Modernism was in large part formed by its move away from the Church, organized religion; by its secular nature. Not unlike children rebelling and separating from their parents, modern artists steered very clearly away from the influence and context of the church. This led to a modernist formalism that eschewed not only spiritual content but eventually any referentiality beyond the artwork itself.

It is surprising to realize then that three significant postwar artists: Andy Warhol, Edward Ruscha and Robert Mapplethorpe have in common a strict Catholic upbringing and made art that very much reflects and reacts against that. These three artists have made work that overlaps not only in their various mediums – photography, painting and sculpture – but in their attraction and ambivalence to concepts of high pomp, mortality, and the notions of good and evil. All three confess to a "bad boy" reactionary stance in their approach to art and sexuality. They each knew and admired one another's work and traded artworks between themselves. Their approach can be seen in the subsequent generation in the art of Mike Kelley and Robert Gober.

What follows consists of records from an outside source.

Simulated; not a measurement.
{"formula": "La8CoRuRh2", "space_group": "P2/m", "property": "surface energy and work function", "of": {"face": "(0 1 0)", "terminations": ["La2Co, with La2Rh at 2.08 Å beneath it as cut", "La2Rh, with La2Ru at 2.15 Å beneath it as cut"]}, "method": {"name": "r²SCAN on a slab", "program": "dft", "known_error": "In our r²SCAN tests, work functions were 0.2 eV too low on average and up to 0.7 (37 faces of 16 crystals), and five elements' mean surface energies within 21% of measurement; compounds' are untested."}, "notes": ["The slab has no spin, so any moment that Co would take up at the face is left out.", "The surface stress is rough: in our test on one face of a metal, it went from 0.8 to 1.9 N/m with the mesh and the thickness.", "The cut breaks 13.2 La–La (3.95 to 4.04 Å), 4.4 La–Co (2.76 Å) and 4.4 La–Rh (2.85 Å) bonds per nm², for the two new faces together.", "The slab's two sides differ, so its energy and stress are their means, and any pair of numbers is in the order of the terminations.", "The slab is bare and stoichiometric. A learned potential (PET-OMat) chose its cut and starting positions, from which r²SCAN relaxed it, with its middle held. A reconstruction may have been missed, and no other thickness was tried.", "The remaining notes are on the crystal's structure and ground state.", "r²SCAN puts the magnetic metals Cr, Fe and Co too low in energy beside many of their compounds, so one that has been made can seem unstable, most of all where that element is among its competing phases."], "values": {"mean_surface_energy_J_per_m2": 0.94, "work_function_eV": [2.7, 2.78], "mean_tensile_surface_stress_averaged_over_directions_N_per_m": 0.9, "outer_atoms_move_out_from_slab_middle_A": [{"La": -0.08, "Co": -0.26}, {"Rh": -0.18, "La": -0.13}]}, "structure": {"cell": {"a": 6.724, "b": 8.476, "c": 6.755, "beta": 89.74}, "sites": [["La", "2m", 0.2807, 0, 0.3194], ["La", "2n", 0.2807, 0.5, 0.3218], ["La", "4o", 0.2079, 0.2446, 0.8272], ["Co", "1a", 0, 0, 0], ["Ru", "1b", 0, 0.5, 0], ["Rh", "2l", 0.5, 0.2483, 0.5]], "relaxed_in": "r²SCAN", "starting_structure": "a calculated one from the Alexandria database", "slab": {"atoms": 24, "thickness_A": 17.0, "surface_cell": {"a": 6.72, "b": 6.76, "gamma": 89.7}}}, "ground_state": {"method": "r²SCAN", "program": "dft", "energy_above_hull_meV_per_atom": 51, "magnetic_order": "none"}, "notes_on_the_results": {"notes": ["Another cut of this face gives 0.93 J/m².", "Another cut of this face gives 0.92 J/m², as the mean of its two sides."]}, "run_times": {"this_property": ["The learned potential PET-OMat, first guess at the structure, which DFT may not use (12 atoms): 13 s on 4 vCPUs (AMD EPYC).", "The learned potential PET-OMat, screening and relaxations of candidate slabs, 3 runs (at most 112 atoms): from 49 s (1 face) to 4.2 min (13 faces) on 16 vCPUs (AMD EPYC), summing to 6.3 min.", "r²SCAN relaxation in a fixed cell, 6 runs (cell with vacuum): from 68 s (24 atoms, 36 k-points, 5 steps) to 11 min (48 atoms, 18 k-points, 7 steps) on 16 vCPUs, summing to 26 min.", "r²SCAN single point, 10 runs: from 33 s (12 atoms, 576 k-points) to 3.5 min (48 atoms, 40 k-points, cell with vacuum) on 16 vCPUs, summing to 20 min.", "Together these used 14 vCPU-hours.", "These runs were for 6 cuts of its faces together."]}}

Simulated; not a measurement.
{"formula": "FeRh2", "space_group": "Cmmm", "property": "altermagnetism and spin splitting", "method": {"name": "r²SCAN", "program": "dft", "known_error": "Its classing of a given order agreed with a second analysis for all 137 antiferromagnets in our tests, so it is as sure as the calculated order and structure."}, "notes": ["The remaining notes are on the crystal's structure and ground state.", "r²SCAN puts the magnetic metals Cr, Fe and Co too low in energy beside many of their compounds, so one that has been made can seem unstable, most of all where that element is among its competing phases.", "r²SCAN can give a metal moments that are too large, or that the real one lacks, and can choose the wrong order."], "structure": {"cell": {"a": 3.804, "b": 11.499, "c": 3.674}, "sites": [["Fe", "4i", 0, 0.3372, 0], ["Rh", "2a", 0, 0, 0], ["Rh", "2c", 0.5, 0, 0.5], ["Rh", "4j", 0, 0.1672, 0.5]], "relaxed_in": "r²SCAN", "starting_structure": "a calculated one from the Alexandria database"}, "values": {"is_altermagnet": false, "largest_spin_moment_within_a_sphere_μB": 3.3}, "ground_state": {"method": "r²SCAN", "program": "dft", "energy_above_hull_meV_per_atom": 60, "magnetic_order": "antiferromagnetic"}, "notes_on_the_results": {"notes": ["In the calculated order, spins are parallel out to 3.67 Å, and opposed in all of the Fe–Fe pairs at 3.74 Å and in none at 3.80 Å. The real crystal's pattern can be another.", "It isn't an altermagnet, since a translation takes one spin's atoms to the other's, which makes the two spins' bands the same at every k-point. None of the orders that were searched is one."]}}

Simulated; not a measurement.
{"formula": "LaYPdSe3", "space_group": "P2_1/m", "property": "spin–orbit splittings at the band edges", "method": {"name": "r²SCAN with spin–orbit coupling", "program": "dft", "known_error": "In our tests on 11 semiconductors with no atom heavier than tellurium, r²SCAN's split-off energies were typically 5% under the measured ones (in Carrier and Wei, arXiv:cond-mat/0403409), while its gaps are usually too narrow, and its spin splittings have had only one test against measurement (Sakano et al., arXiv:1205.3005)."}, "notes": ["The bands, and so the gap, were made self-consistent with spin–orbit coupling, with no atom moved.", "The crystal has an inversion, which with time reversal keeps every level twofold, so no band's spins are split.", "Coordinates of k are in the reciprocal axes of the conventional cell."], "caution": "The crystal's structure or ground state is in some doubt; see the notes after the results.", "values": {"r²SCAN_gap_without_the_coupling_eV": 0.17, "r²SCAN_gap_with_the_coupling_eV": 0.17, "valence_top_at": "Γ", "conduction_bottom_at": "zone-boundary point k = (0, 0, 0.5)", "valence_spin_splitting_meV": 0, "valence_spin_splitting_coefficient_α_eV_Å": 0, "conduction_spin_splitting_meV": 0, "conduction_spin_splitting_coefficient_α_eV_Å": 0}, "structure": {"cell": {"a": 8.107, "b": 4.063, "c": 9.229, "beta": 103.53}, "sites": [["La", "2e", 0.1932, 0.25, 0.2681], ["Y", "2e", 0.6827, 0.25, 0.1774], ["Pd", "2e", 0.0927, 0.25, 0.5966], ["Se", "2e", 0.0848, 0.25, 0.8708], ["Se", "2e", 0.5783, 0.25, 0.8491], ["Se", "2e", 0.7339, 0.25, 0.4862]], "relaxed_in": "r²SCAN", "starting_structure": "a calculated one from the Alexandria database"}, "ground_state": {"method": "r²SCAN", "program": "dft", "energy_above_hull_meV_per_atom": 29, "magnetic_order": "none"}, "notes_on_the_results": {"notes": ["Without the coupling, neither edge is a threefold level that lies clear of the other bands, so no split-off energy is given.", "The remaining notes are on the crystal's structure and ground state.", "In r²SCAN, a gap as narrow as this crystal's is often half the real one, or less."]}, "run_times": {"this_property": ["r²SCAN+SOC single point with band energies (12 atoms, 48 k-points, with a search for the band edges over many further k-points): 20 s on 16 vCPUs (AMD EPYC)."]}}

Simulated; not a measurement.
{"formula": "Y2MgCu2", "space_group": "Cmmm", "property": "Bader charges", "method": {"name": "r²SCAN, with Bader's analysis of the density", "program": "our DFT code", "known_error": "In our tests on over 100 crystals, our DFT code's and VASP's mean charges of an element differed by 0.01 e in the median, and by about 0.3 e at most, in perchlorates, where our DFT code's match a calculation with all the electrons."}, "notes": ["A Bader charge is not an oxidation state: in a salt it's usually smaller, and in an alloy it also counts how the atoms share the space.", "Our own script averages the atoms' charges, and gives any maximum of the density on a bond between two like atoms of a non-metal or metalloid to those atoms.", "Electrons between the atoms, as in an electride, count as an atom's unless the density has a maximum there."], "values": {"mean_charges_e": {"Y": 1.45, "Mg": 0.26, "Cu": -1.58}, "mean_basin_volumes_Å3": {"Y": 18.6, "Mg": 21.0, "Cu": 25.6}}, "structure": {"cell": {"a": 4.214, "b": 14.289, "c": 3.637}, "sites": [["Y", "4i", 0, 0.1378, 0], ["Mg", "2c", 0.5, 0, 0.5], ["Cu", "4j", 0, 0.2992, 0.5]], "relaxed_in": "r²SCAN", "starting_structure": "a calculated one from the Alexandria database"}, "ground_state": {"method": "r²SCAN", "program": "our DFT code", "energy_above_hull_meV_per_atom": 0, "magnetic_order": "none"}, "run_times": {"this_property": ["Our DFT code, r²SCAN single point with Bader charges (5 atoms, 864 k-points): 23 s on 4 vCPUs (AMD EPYC)."]}}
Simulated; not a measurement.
{"formula": "BaCa(CO3)2", "space_group": "P2_1/m", "property": "electronic permittivity and Born charges", "method": {"name": "HSE06 perturbation theory, with the ions held, on the structure from r²SCAN", "program": "dft", "known_error": "In our tests of HSE06 on 19 crystals without moments, the electronic permittivity was typically 2% from the measured one, and at worst 35% too low."}, "notes": ["The indices and the reflectance, at normal incidence, hold well below the gap and above the vibrations, and the polarisability is by Clausius and Mossotti's relation. A single permittivity is a mean over directions, and the single index and the reflectance follow from the mean electronic permittivity. The principal indices are listed lowest first, and the birefringence is their spread.", "Tensors have x along a and y in the plane of a and b, and a Born tensor is that of the atom at its site's listed position, with a row for each direction of the field. An element's sites are numbered in the structure's order.", "The structure's stability wasn't tested in HSE06.", "The remaining notes are on the crystal's structure and ground state.", "The gap in r²SCAN is typically 20 to 30% too narrow, by our tests."], "values": {"electronic_permittivity": 2.65, "refractive_index": 1.63, "principal_refractive_indices": [1.524, 1.673, 1.678], "birefringence": 0.154, "reflectance_below_the_gap": 0.057, "electronic_polarisability_Å3_per_formula_unit": 11.3, "electronic_permittivity_tensor": [[2.72, 0, -0.17], [0, 2.81, 0], [-0.17, 0, 2.4]], "born_charges_e": [{"site": "Ba", "mean": 2.61, "tensor": [[2.67, 0, -0.02], [0, 2.76, 0], [-0.14, 0, 2.41]]}, {"site": "Ca", "mean": 2.58, "tensor": [[2.65, 0, -0.19], [0, 2.53, 0], [0.01, 0, 2.56]]}, {"site": "C1", "mean": 2.19, "tensor": [[2.03, 0, -1.48], [0, 3.18, 0], [-1.32, 0, 1.35]]}, {"site": "C2", "mean": 2.23, "tensor": [[3.09, 0, -0.35], [0, 3.15, 0], [-0.45, 0, 0.45]]}, {"site": "O1", "mean": -1.55, "tensor": [[-1.93, 0, 0.65], [0, -1.33, 0], [0.61, 0, -1.38]]}, {"site": "O2", "mean": -1.56, "tensor": [[-2.62, 0, 0.2], [0, -1.19, 0], [0.22, 0, -0.87]]}, {"site": "O3", "mean": -1.62, "tensor": [[-1.36, -0.36, 0.36], [-0.32, -2.29, 0.46], [0.31, 0.42, -1.23]]}, {"site": "O4", "mean": -1.63, "tensor": [[-1.59, 0.47, 0.23], [0.49, -2.25, -0.13], [0.23, -0.16, -1.03]]}]}, "measured": ["Measured: refractive index 1.525 (barytocalcite, at 589 nm, least principal value).", "Measured: refractive index 1.686 (barytocalcite, at 589 nm, greatest principal value)."], "structure": {"cell": {"a": 6.54, "b": 5.248, "c": 8.093, "beta": 106.2}, "sites": [["Ba", "2e", 0.2102, 0.25, 0.3518], ["Ca", "2e", 0.3038, 0.25, 0.8767], ["C", "2e", 0.7478, 0.25, 0.399], ["C", "2e", 0.7531, 0.25, 0.8854], ["O", "2e", 0.64, 0.25, 0.5086], ["O", "2e", 0.9374, 0.25, 0.8638], ["O", "4f", 0.1923, 0.5382, 0.6538], ["O", "4f", 0.3475, 0.5393, 0.1064]], "relaxed_in": "r²SCAN", "starting_structure": "a measured one from the Crystallography Open Database"}, "ground_state": {"method": "r²SCAN", "program": "dft", "energy_above_hull_meV_per_atom": 0, "magnetic_order": "none"}, "run_times": {"this_property": ["HSE06 single point (20 atoms, 12 k-points): 28 s on 16 vCPUs (AMD EPYC).", "HSE06 DFPT permittivity and Born charges with their ground state (20 atoms, 12 k-points): 4.1 min on 16 vCPUs (Intel Xeon).", "Together these used 73 vCPU-minutes."]}}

In a famous self-portrait Mapplethorpe poses as the Devil; Warhol admonishes us to "REPENT AND SIN NO MORE !"; Ruscha depicts the words EVIL and SIN and CHURCH. Other works in the exhibition include photographs, paintings, and sculptures of the Cross and Crucifixion, vanitas mortes, and pastel "miracles".

The exhibition will open on April 29th, 1998 with a reception from 6:00-8:00pm. It remains on view through June 27th, 1998.